Document excerpt:
----

Is it counterproductive to make to try and make pedestal route handlers components?

tetriscodes22:10:19

I’m wanting to make a component that can have a database and mqtt client passed in and if specific HTTP routes get hit, it can write to the database and then put a message on an mqtt channel

tetriscodes22:10:40

(def routes (clojure.set/union #{} foo/routes-with-deps-injected))

donaldball22:10:21

I have one router component that builds the route handlers, passing in the required components

donaldball22:10:26

I have thought about going the next step and having each router handler be its own component and take advantage of the component machinery for dependency graphs, but it felt like too much work for too little payoff in my case

tetriscodes22:10:10

Do you have a snippet?

tetriscodes22:10:50

Do you have your routes nested in a subsystem that gets built on start?

christianromney23:10:57

@tetriscodes have a look at this code https://github.com/pointslope/elements/blob/master/src/pointslope/elements/pedestal.clj#L68-L95 The idea is that any components that the Pedestal component depends on are automatically added to the request map by the using-component interceptor.

christianromney23:10:17

if this is my system definition:

christianromney23:10:09

you can see that the Pedestal component depends on :config

christianromney23:10:29

if I then add the interceptor (using-component :config) to one of my routes, then the handler for that route will find the :config key on the request map with a reference to the configurator component

christianromney23:10:21

using this scheme you can expose any component to your handlers (via the request map) simply by making the pedestal component depend on it.

christianromney23:10:05

this is not "the one true way" to do what you want, but it is "a way" to do so...

----

Activity:
Use the chat about Pedestal components to answer these questions.
1. How many router components does donaldball have for building the route handlers?
2. Which component does the Pedestal component depend on in christianromney's system definition?
3. What adds the components that the Pedestal component depends on to the request map?

Source data:
----

Simulation summary

At the SCAN level, TiHfZrGeO₈ (space group No. 6) (remark: doubtful: it includes the strain energy of another functional's geometry) shows a mixing enthalpy with respect to Pm ZrTi₂GeO₈ and Pm ZrHf₂GeO₈ of 7.774 meV per atom.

{"formula": "A15 Nb3Sn", "sg": "Pm-3n", "case": "neutral Sn-on-Nb antisite, 32-atom cell, Nb-rich", "xc": "GGA-PBEsol", "defect formation energy [eV]": 1.12}
{"formula": "WMoSe2Te2", "sg": "P3m1, trigonal", "case": "point defect Se_W× (next to 6 Se), 48-atom supercell, elemental reference states", "xc": "rVV10", "defect formation energy [eV]": 3.56}
{"formula": "TiAgAl2", "sg": "P4/mmm", "case": "neutral Al vacancy, 32-atom cell, from the pure elements", "xc": "PET-OMat-S (machine-learned potential)", "defect formation energy [eV]": 1.72}
{"formula": "SiC", "sg": "I-4m2, tetragonal", "case": "point defect Si_C×, 32-atom supercell at -1.2% equibiaxial strain parallel to (001), Si-rich growth conditions", "xc": "BLYP", "remark": "doubtful: it includes the strain energy of another functional's geometry", "defect formation energy [eV]": 4.62}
formula  case  theory  remark  valence band maximum relative to the vacuum above [eV]  conduction band minimum relative to the vacuum above [eV]
an antiparallel bilayer of WSe2 in AbA CbC stacking  sites lettered from the bottom, anions in capitals  rev-vdW-DF2  not checked against measurements  -5.283  -3.861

Computed values

r2SCAN+rVV10 gives ScPSe4 (C2/m, monoclinic) (at 300 kelvin) a grain-interior phonon thermal conductivity parallel to a at 100 nm grain size of 2.4 W/mK, a lattice thermal conductivity κL of an individual 100 nm crystallite along the b axis of 1.3 W/mK and a single-grain lattice thermal conductivity κl (c axis, 100 nm grain) of 0.49 W/mK.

DFT results

When nitrogen vacancy (V_N) in the vicinity of the Si4O5N2/Si(001) interface (1.7 Å into the amorphous Si4O5N2 from interface 1, at a site bonded to 3 Si) is calculated with DFT-r2SCAN (remark: one site in one model; shallow levels aren't counted), the stable charge with the Fermi level at the VBM of Si is 1 e and the stable charge with the Fermi level at the CBM of Si is -1 e.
Calculated properties

ordered In0.125Ga0.875P (Amm2), As-on-P substitution (AsP) (site 3 of 4), site fraction 1/16 by DFT-HSE06 => theoretical widest gap near the Fermi level 2.172 eV, theoretical gap between filled and empty levels 2.172 eV
KCa2BiO5 (Immm) by DFT-r2SCAN => volume 15 Å³/atom
Pt2Si3 (P6_3/mmc), Pb-on-Pt substitution (PbPt), x_Pb = 6.25% by DFT-HSE06 => density of states within about 0.4 eV of the Fermi level 0.208 states/eV per atom
ordered MnGaAl0.5In0.5 (Amm2) by DFT-PBEsol => bulk modulus 102 GPa
Cu3Sn, (001) film, thickness t ≈ 10 Å by DFT-r2SCAN => density of states within about 0.2 eV of the Fermi level 0.374 states/eV per atom
AgAu3Sn4Sb4 (P-43m) by DFT-HSE06 => shear modulus (Hill average) 6.30 GPa, Young's modulus (Hill average) 18.33 GPa, highest zone-centre vibration of the computed cell 116.5 cm⁻¹, energy of mixing from AgSnSb and AuSnSb in the F-43m structure 0.058 meV/atom, Poisson's ratio (Hill average) 0.454, longitudinal speed of sound in a polycrystal 2.932 km/s
LiFePO4 (Cmcm), neutral P-on-Li antisite, 28-atom cell, from the pure elements by TM (remark: doubtful: it includes the strain energy of another functional's geometry) => formation energy 6.6 eV
Pt3Bi2Se2 (I2_13), Te-on-Se substitution (TeSe), site fraction 1/8 by TM => density of states within about 0.4 eV of the Fermi level 0.272 states/eV per atom
BaCu2O2 (I4_1/amd), Cs-on-Ba substitution (CsBa), site fraction 1/6 by PET-OMat-S (machine-learned potential) => substitution energy 2.4 eV
ordered Mg0.25Zn0.75Se0.75Te0.25 (11-20) (R3m), 6.2 Å thick layer by DFT-r2SCAN => electron affinity 3.3 eV
Mg2ScZn (100) (I4/mmm), 9.0 Å thick layer by DFT-HSE06 => work function 3.6 eV
Fe2Rh6B (111) (Fm-3m), 13.4 Å thick layer by DFT-r2SCAN => theoretical band gap 0.0 eV
ScPd5Zn4 (110) (P4/mmm), 6.7 Å thick layer by AM05 => density of states within about 0.2 eV of the Fermi level 0.355 states/eV per atom
CoNiCu4 (Cm) by DFT-PBEsol => density of states within about 0.2 eV of the Fermi level 0.840 states/eV per atom, spin polarisation near the Fermi level -51.34 %, shear modulus (Hill average) 68.02 GPa, Young's modulus (Hill average) 181.9 GPa, largest spin moment on one atom 1.526 μB, Poisson's ratio (Hill average) 0.337
SrSn2Te3 (P-3m1), neutral O interstitial, 24-atom cell by DFT-HSE06 => theoretical widest gap near the Fermi level 0.906 eV, theoretical gap between filled and empty levels 0.906 eV
Hf2TiS2Se4 (P-3m1), neutral Ti vacancy, 36-atom cell by HSE06+D3(BJ) => density of states within about 0.4 eV of the Fermi level 0.241 states/eV per atom
ordered Mg0.5Hg0.5S, (010) film, around 9 Å in thickness, indices relative to the ordered structure's axes, outermost Hg exchanged for Zn by PBEsol+U => electron affinity 4.2 eV
BiNbO4 (C2/c) by r2SCAN+D3(BJ)-ATM => mean electron effective mass 1.18 m_e
KRb3Cu2Au2Cl4Br8 (P-4m2) by DFT-r2SCAN => volume 30 Å³/atom
FeIr2 (100) (C2/m), 4.7 Å thick layer by DFT-HSE06 (remark: not the ground state) => theoretical band gap 0.0 eV
Cu2ZnI4 (I-42m) by DFT-r2SCAN => lattice constant a 6.072 Å, lattice constant c 11.91 Å
LaCu4Ga (F-43m), Zn-on-Cu substitution (ZnCu), site fraction 1/16 by DFT-r2SCAN => lattice constant a 7.254 Å, mean distance from the doped site to its 6 nearest neighbours 2.565 Å, change in volume per atom 0.856 %
WSeS (Cm) by DFT (LDA) (remark: doubtful: it includes the strain energy of another functional's geometry) => formation energy -0.8 eV/atom
Mg4Cu2Zn (0001) (R-3m), 14.1 Å thick layer by N12 => surface energy 1.0 J/m2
DFT results

crystal & system & functional & remark & maximum zone-center phonon frequency (no LO-TO splitting) [cm^-1] \\
\hline
pyrochlore Lu$_2$Ti$_2$O$_7$ & uniaxial strain ε = -1% along [001] & DFT (r2SCAN) & without LO-TO splitting & 812 \\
Computed values

Crystal & Symmetry & Theory & net magnetization [μB/atom] \\
\hline
Cu3NiSe4 & I-42m & r2SCAN & 0.00 \\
hybrid DFT (HSE06) predicts that the H-N pair (Hᵢ–N_{O}) in sinoite (disilicon dinitride oxide) has a net spin moment (charge +1) of 1 μB, a net spin moment (charge 0) of 0 μB and a net spin moment (charge -2) of 0 μB. DFT (r2SCAN) predicts that the (010) surface of Y3Mg2Au3In (Amm2) (ending in Au over Y) has a work function of 3.45 eV. r2SCAN with HSE06 band edges predicts that Al on Be's site in Ag2BeSiS4 (I-4) has an emission width at 300 K (hole capture at charge -1) of 0.41 eV. DFT (r2SCAN) gives the random-alloy phase of YBiIr₂O₇ (Fd-3m) a mixing energy of -7.5 meV/atom, an interaction parameter of -0.165 eV per shared site, a net spin moment of 0.02 μB/atom, a density of 9.84 g/cm³ and a volume above Vegard's law of -0.4 %.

crystal	symmetry	case	functional	atomic volume [Å³/atom]	measured
LaCuSi	P63/mmc	-3% uniaxial strain along [11-20]	DFT (r2SCAN)	21.3	unstrained LaCuSi (P63/mmc): volume = 21.41 Å³/atom (diffraction)
Mo1 Rh2 Zn1	P4/mmm, no. 123	-	r2SCAN+SOC	13.9	-
B2 O4 Pt1	C2/c, no. 15	-	DFT (PBEsol)	8.9	-
RbSrCaO6I	R3	at 2.5 GPa	DFT (PBEsol)	15.4	-
Na4 S3 Se3 Zr2	Cm, no. 8	-	vdW-DF2	25.1	-
B3 In1 Sb4	Cm, no. 8	-	OFR2	21.7	-
Br1 Ca2 Sb1	R-3m, no. 166	-	DFT (PBEsol)	30.8	-
Ba2Ga4Te3Se5	Pm	-	DFT (PBEsol)	30.4	-
Co5Al4Ge	P4/mmm	-	MACE-MPA-0 (machine-learned potential)	11.6	-
Br2 Ca3 I1 P1	P4/mmm, no. 123	-	DFT (r2SCAN)	30.5	-
Pt3 Se4 Te2	P3m1, no. 156	pressure: 1 GPa	DFT (LDA)	20.2	-
Ge5 Sn1	Imm2, no. 44	+1.5% biaxial strain parallel to (010)	DFT (r2SCAN)	25.3	-
Ag2 Cs1 Na1 Te2	P-3m1, no. 164	-	r2SCAN+D3(BJ)	30.3	-
Rb4Br3I	Cmmm	-	DFT (PBEsol)	42.2	-
wolframite-type ScNbO4	P2/c	+3% biaxial strain in the (001) plane	r2SCAN+D3(BJ)	11.9	-
Cl2 F2 La2 Se1	R-3m, no. 166	uniaxial strain ε = -2.4% along [1-100]	PET-MAD-S 1.6+D3(BJ) (machine-learned potential)	22.1	-
gallium(III) antimonide	-	-	AFQMC	28.1	-
TaWMo3	I4mm	-	SevenNet-0 (machine-learned potential)	16.4	-
tricalcium dinitride	P-3m1, no. 164	+2.4% biaxial strain parallel to (10-10)	DFT (PBEsol)	17.2	-
Bi1 O6 Sb1 Zn2	R-3, no. 148	-	DFT (PBEsol)	13.1	-
Rb3TeF	Pm-3m	+3% biaxial strain in the (001) plane	DFT (r2SCAN)	35.3	-
Al1 As3 Ga2	I-4m2, no. 119	-	GFN1-xTB (tight binding)	23.2	-
ordered Hg0.5Zn0.5Se	P-4m2, no. 115	pressure: 3 GPa	DFT (r2SCAN)	24.8	-
AgZnIn	F-43m	-	hybrid DFT (HSE06)	21.5	-
Zr3Rh2Cu	P4/mmm	-	OFR2	17.2	-
CaMg2P2O8	P-3	-	PET-MAD-S 1.6 (machine-learned potential)	13.4	-
Ba2 Br2 Hg1 O2	C2/m, no. 12	uniaxial strain ε = +1.2% along [001]	DFT (PBEsol)	25.7	-
wurtzite ZnO	P63mc	-	MACE-MPA-0 (machine-learned potential)	12.4	volume = 11.90 Å³/atom (293 K, diffraction)
211 MAX phase vanadium aluminium carbide	-	uniaxial strain ε = +1.5% along [1-100]	PET-MAD-S 1.6 (machine-learned potential)	11.9	-
Ag1 In1 Mg1	F-43m, no. 216	-	PET-OMAD-S (machine-learned potential)	22.6	-
wurtzite BP	P63mc	+1% uniaxial strain along [11-20]	PET-OMat-S+D3(BJ) (machine-learned potential)	11.5	unstrained BP (F-43m): volume = 11.77 Å³/atom (diffraction)
In2SnGeTe6	P31m	-	optB88-vdW	34.0	-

Computed values

formula	space group	case	functional	average volume per atom [A^3/atom]	experimental value
SnTe	Pnma	-	r2SCAN meta-GGA	33	SnTe (Fm-3m): volume = 31.55 Å³/atom (diffraction)
rhombohedral Ca3SiO5	R3m	+1% uniaxial strain along [0001]	PET-MAD-S 1.6+D3(BJ) (machine-learned potential)	14	unstrained Ca3SiO5 (R3m): volume = 13.10 Å³/atom (diffraction)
Simulation summary

According to TASK, BBe₂N₄P [#82] has a calculated excess of the least direct gap over the band gap in TASK of 0.00 eV.
According to r2SCAN+rVV10, Ga₆Mg₄Se₁₃ [#217] has a volume of 29 Å³ per atom.
According to r²SCAN, the Mg₂STe(101) surface [#122] has a surface energy of 0.6 J/m².
At the r2SCAN+rVV10 level, the (001) surface of Ba2MoO4 [I4/mmm] shows a work function of 1.6 eV.
According to r²SCAN, Ba₃PtS₄Se₂Zr [#14] has a bulk modulus of 42 GPa.
According to r2SCAN+rVV10, Cd₂Cu₂In₃LiSe₈ [#25] has a net moment of 0.0 μB per atom.
At the r2SCAN+rVV10 level, Al₂Hg₃Mg₈S₂Se₁₂ [#115] shows a shear modulus of 16 GPa and a Young's modulus of 43 GPa.
According to r2SCAN+D4, PtAu2 [P-3m1] has an energy of formation of 0.0 eV per atom.
According to HSE06, Cd₂Cl₆Ru [#12] has a calculated least direct gap of 3.28 eV.
According to r²SCAN, C₂GaMoSc₂ [#194] has a density of 5.50 g/cm³, an energy above competing phases of 43 meV/atom, a cohesive energy of 5.86 eV/atom and a states at Fermi level of 0.31 per eV per atom.
At the r²SCAN level, Co₃NPt [#221] shows a density of 11.76 g/cm³, an energy above competing phases of 58 meV/atom, a cohesive energy of 4.97 eV/atom and a states at Fermi level of 0.86 per eV per atom.
At the r2SCAN+rVV10 level, the N₄Si₂W(11-20) surface [#160] shows a surface energy of 3.6 J/m².
At the r²SCAN level, Cd₄SSe₃ [#215] shows a density of 5.34 g/cm³, an energy above competing phases of 5 meV/atom and a cohesive energy of 2.62 eV/atom.
According to HSE06, AgCsTe [#198] has a calculated least direct gap of 2.06 eV and a calculated band gap with spin-orbit coupling of 1.77 eV.
At the HSE06, as a correction to r2SCAN+rVV10 level, the BrCl₂In(001) surface [#12] shows an ionisation energy by HSE06 of 8.34 eV and an electron affinity by HSE06 at the most stable face of 4.14 eV.
According to r²SCAN, Ru₆SnTa₅ [#10] has an energy of formation of -0.4 eV per atom.
At the HSE06 level, monoclinic lithium metazirconate shows a volume of 10 Å³ per atom.
At the r²SCAN level, the LaSn(010) surface [#63] shows a work function of 2.4 eV.
At the r²SCAN level, Hf₃₁O₆₄Ru [#8] shows a density of 10.38 g/cm³, an energy above competing phases of 58 meV/atom and a cohesive energy of 7.68 eV/atom.
At the GGA-PBEsol level, Al₃ScTi₂ [#65] shows a net moment of 0.0 μB per atom.
According to r²SCAN, Zn3Si2P2Se4 [I-42d] has a net moment of 0.0 μB per atom.
According to HSE06, BaCd3Al2Si2O10F2 [C2] has a calculated band gap of 4.5 eV.
According to HSE06, O₄PoTe [#62] has a calculated least direct gap of 3.94 eV.
At the r²SCAN level, FLiN₃Sr₂Ta [#61] shows a shear modulus of 49 GPa and a Young's modulus of 124 GPa.
At the r²SCAN level, the Ga₇Hf₁₀(10-11) surface [#162] shows a work function of 3.8 eV.
At the GGA-PBEsol level, RbSnCl3 [Pnma] shows a volume of 32 Å³ per atom.
According to r2SCANh, Na6WN4 [P63mc] has an energy of formation of -0.4 eV per atom.
At the RPBE level, the (10-12) surface of Ca2PtCuAs2 [P-6m2] shows an adsorption energy of C by RPBE of 3.06 eV.
At the r²SCAN level, the AlHf₂N MAX phase(0001) surface shows an adsorption energy of whole H2O in r2SCAN of -0.80 eV.
At the r²SCAN level, Cd₄MgO₅ [#12] shows a bulk modulus of 148 GPa.
According to r²SCAN, N₁₀OZr₁₀ [#156] has a mean surface energy of the equilibrium shape of 0.48 J/m², a share of the equilibrium shape on its main form of face of 83 %, a flatness of the equilibrium shape of 9.19, an elongation of the equilibrium shape of 1 and a sphericity of the equilibrium shape of 0.45.
According to r²SCAN, Ba₃Ge₂Si₂Te [#8] has an electronic permittivity by r2SCAN of 8.98.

{"formula": "Ga3 Pt1 Ru2", "sg": "Cmmm", "case": "(0 1 0) slab, 12.7 Å thin film", "xc": "r²SCAN", "average nearest-neighbor distance ⟨dNN⟩ [Å]": 2.580, "film thickness (nucleus to nucleus) [Å]": 10.95, "minimum distance between any two atoms [Å]": 2.520}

Simulation summary

bare Ru(0001), surface Ru atom (bonded to H and 9 Ru; level with the adsorbate-free surface's top heavy atom; one of 3 alike) beside reacted HBr (split into Br (on Ru) and H (on Ru)), coverage 0.99 per nm² by r2SCAN ΔSCF on r2SCAN+rVV10 geometries (remark: other products may be lower) => Ru 3d5/2 XPS peak position on a Fermi-referenced binding-energy scale calibrated with one measured line 279.68 eV, binding energy offset of the ruthenium 3d5/2 photoemission peak from the substrate's own peak -0.31 eV, initial-state contribution to the Ru 3d5/2 core-level shift relative to the substrate peak -0.24 eV, final-state relaxation term in BE(Ru 3d5/2) − BE(substrate Ru 3d5/2) -0.07 eV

{"formula": "tetragonal La₄SbSn₂", "sg": "I-42d", "xc": "DFT-r2SCAN", "average volume per atom [Å³ per atom]": 33.7}
{"formula": "rhombohedral Cl₆Li₂RbSc", "sg": "R-3", "xc": "r2SCAN+rVV10", "average volume per atom [Å³ per atom]": 26.8}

First-principles data

r2SCAN+D4 predicts that RbNaZn2P2 [P4mm] has a conduction-band effective mass of 0.19 m0.
r²SCAN predicts that Ag$_{3}$SeO$_{4}$F [P-43m] has a conduction-band effective mass of 0.34 m0.
HSE06 gives InCd$_{2}$AuSe$_{4}$ [Cm] a conduction-band effective mass of 0.08 m0.
SOGGA gives HgTl2PbCl4 [C2/m] a conduction-band effective mass of 0.34 m0.
SOGGA11 predicts that ZnHg$_{2}$SeTe$_{2}$ [Imm2] has a conduction-band effective mass of 0.05 m0.
WC predicts that Y$_{2}$SSeH$_{2}$ [P-3m1] has a conduction-band effective mass of 0.29 m0.
r2SCAN+rVV10 predicts that Cd2Mn3SSe4 [R3m] (remark: not the ground state) has a conduction-band effective mass of 0.09 m0.
r2SCAN+D3(BJ)-ATM gives Ca$_{2}$RbO$_{6}$At [R-3] a conduction-band effective mass of 0.76 m0.
HSE06 gives ordered Cs$_{0.5}$Rb$_{1.5}$Se [P-4m2] a conduction-band effective mass of 0.33 m0.
HSE06 gives wurtzite-kesterite SnZnAg$_{2}$S$_{4}$ a conduction-band effective mass of 0.18 m0.
AM05 predicts that BaRbP [P6$_{3}$/mmc] has a conduction-band effective mass of 0.28 m0.
HSE06 predicts that Hg$_{2}$BeMgTe$_{4}$ [I-42m] has a conduction-band effective mass of 0.11 m0.
LDA gives Na2MoF5 [P4/mmm] (remark: not the ground state; doubtful: the gap is so narrow that the bands may be inverted) a conduction-band effective mass of 0.60 m0.
mBEEF predicts that KInS [P21/m] has a conduction-band effective mass of 0.45 m0.
r²SCAN gives half-Heusler IrTiSb a conduction-band effective mass of 0.66 m0.
r²SCAN predicts that ordered Mg$_{0.8}$Hg$_{0.2}$Se$_{0.4}$Te$_{0.6}$ [Imm2] has a conduction-band effective mass of 0.18 m0.
r²SCAN predicts that AlAgSiTe$_{2}$Se$_{2}$ [C2] (remark: doubtful) has a conduction-band effective mass of 0.63 m0.
SCAN+rVV10 gives AuZrBeLi [F-43m] a conduction-band effective mass of 1.03 m0.
r²SCAN predicts that TlVF$_{3}$ [Pm-3m] has a conduction-band effective mass of 0.43 m0.
PBEsol predicts that GaIn$_{3}$YN$_{5}$ [R3m] (remark: doubtful: the gap is so narrow that the bands may be inverted) has a conduction-band effective mass of 0.07 m0.
LDA gives GaB$_{2}$N$_{2}$P [I-4m2] (remark: doubtful) a conduction-band effective mass of 0.41 m0.
r2SCAN+rVV10 gives ordered Sn$_{0.125}$Si$_{0.875}$C [P-4m2] (remark: doubtful) a conduction-band effective mass of 0.35 m0.
BEEF-vdW gives SnCuYSeS$_{2}$ [Cc] (remark: doubtful) a conduction-band effective mass of 0.86 m0.
HSE06 gives NaSrLaBr6 [P3] (remark: doubtful) a conduction-band effective mass of 1.48 m0.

----

Response below:
1. One.
2. :config.
3. The using-component interceptor.